Skip to main content

Pandas Basics

Pandas primarily solves "labeled tabular data processing" problems. NumPy is more like an array toolkit, while Pandas is more like a table and time series toolkit.

Two Core Objects

Series

import pandas as pd

s = pd.Series([10, 20, 30], index=["a", "b", "c"])
print(s)

DataFrame

df = pd.DataFrame(
{
"name": ["alice", "bob", "charlie"],
"score": [95, 88, 91],
"city": ["Chengdu", "Beijing", "Shanghai"],
}
)

Most day-to-day processing revolves around DataFrame.

Reading and Saving

df = pd.read_csv("users.csv")
df.to_csv("out.csv", index=False)

If the environment has the relevant dependencies installed, you can also read and write Excel, Parquet, and other formats.

Understand the table structure first

print(df.head())
print(df.info())
print(df.shape)
print(df.columns)

This is almost always the first thing I do when I receive a new dataset.

Selecting columns, rows, and filtering

print(df["name"])
print(df[["name", "score"]])
print(df.loc[0, "name"])
print(df.iloc[0, 1])
print(df[df["score"] >= 90])
  • loc: Select by label
  • iloc: Select by position

Handling Missing Values

print(df.isna().sum())

cleaned = df.fillna({"score": 0, "city": "unknown"})

Common operations:

  • isna() / notna()
  • dropna()
  • fillna()

New Columns and Transformations

df["passed"] = df["score"] >= 60
df["score_level"] = df["score"].map(lambda x: "A" if x >= 90 else "B")
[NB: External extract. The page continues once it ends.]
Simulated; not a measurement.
{"formula": "InAs", "space_group": "F-43m", "property": "sound speeds, the Debye temperature, and rough estimates of the thermal conductivity", "method": {"name": "Christoffel's equation for sound, starting from the crystal as relaxed in LAK", "program": "VASP 6.6.1", "run_in": "LAK", "by_quantity": ["Debye temperature, longitudinal speed of sound, transverse speed of sound: LAK, from the elastic constants"], "in_general": "The elastic constants, from strained cells in the ground state's own method, give the speeds and the Debye temperature. Cahill's model gives the conductivity of a glass, and Slack's formula a rough one for the crystal, with no scattering calculated and the anharmonicity guessed from Poisson's ratio. In our test on 51 measured crystals, with r²SCAN's elastic constants, Slack's was typically off by a factor of 2.6, either way. The ground state's own program gives the stresses. Our own scripts fit the elastic constants to them, and apply the published formulas."}, "values": {"longitudinal_sound_speed_of_a_polycrystal_in_km/s": 4.16, "shear_sound_speed_of_a_polycrystal_in_km/s": 2.35, "Debye_mean_of_the_sound_speeds_in_km/s": 2.6, "highest_sound_speed_in_any_direction_in_km/s": 4.41, "lowest_sound_speed_in_any_direction_in_km/s": 1.95, "acoustic_impedance_of_a_polycrystal_in_MRayl": 21.8, "Debye_temperature_from_the_elastic_constants_in_K": 249, "least_lattice_thermal_conductivity_at_300_K_by_Cahill's_model_in_W/(m_K)": 0.49, "lattice_thermal_conductivity_at_300_K_by_Slack's_formula_in_W/(m_K)": 12.2}, "structure": {"cell": {"a": 6.217}, "sites": [["In", "4a", 0, 0, 0], ["As", "4c", 0.25, 0.25, 0.25]], "relaxed_in": "LAK", "starting_structure": "a measured one from the Crystallography Open Database"}, "notes_on_the_results": {"notes": ["Sound, from the elastic constants by VASP's LAK: in a polycrystal 4.16 km/s lengthwise and 2.35 in shear, from a bulk modulus of 52.1 GPa, a shear modulus of 29.0 GPa and a density of 5.24 g/cm³. Its acoustic impedance is 21.8 MRayl.", "The three waves' speeds in km/s are 3.87, 2.67 and 2.67 along a. Over all directions they range from 1.95 to 4.41.", "Debye temperature: 249 K, from a mean speed of 2.60 km/s, which is over the single crystal's directions and weights the slowest waves most.", "Cahill's model gives 0.49 W/(m K) at 300 K for the conductivity that its lattice would have as a glass, which is roughly the least that it could have.", "Slack's formula gives 12 W/(m K) at 300 K, for 2 atoms in the primitive cell and a Grüneisen parameter of 1.57, which is only guessed from Poisson's ratio, 0.26. No scattering of phonons was calculated."]}, "run_times": {"this_calculation": ["The learned potential PET-OMat, finite-difference Hessian to precondition DFT's relaxation, 2 runs (2 atoms): 7 to 8 s each on 4 vCPUs (AMD EPYC).", "VASP, LAK relaxation in a fixed cell for the elastic constants, 2 runs (2 atoms, 19×19×19 k-mesh): 9.5 min (2 steps) and 12 min (3 steps) on 16 vCPUs (Intel Xeon).", "Together these used 5.9 vCPU-hours."]}}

map(), apply(), and replace() often appear together, but I recommend understanding them this way:

  • Simple mapping: prefer map() or replace()
  • Processing by column or row: apply()
  • Element-wise processing on the entire table: applymap(), but avoid if possible

Group Aggregation

result = df.groupby("city")["score"].mean()
print(result)

This is one of Pandas' most valuable features: making "group by a column and then compute statistics" very smooth.

Sorting and Deduplication

print(df.sort_values("score", ascending=False))
print(df.drop_duplicates(subset=["name"]))

My own processing order

When processing a table, I typically follow this order:

  1. head() / info() / shape() to understand the structure
  2. Handle missing values and types
  3. Do filtering, mapping, and new columns
  4. Then do grouping, aggregation, and export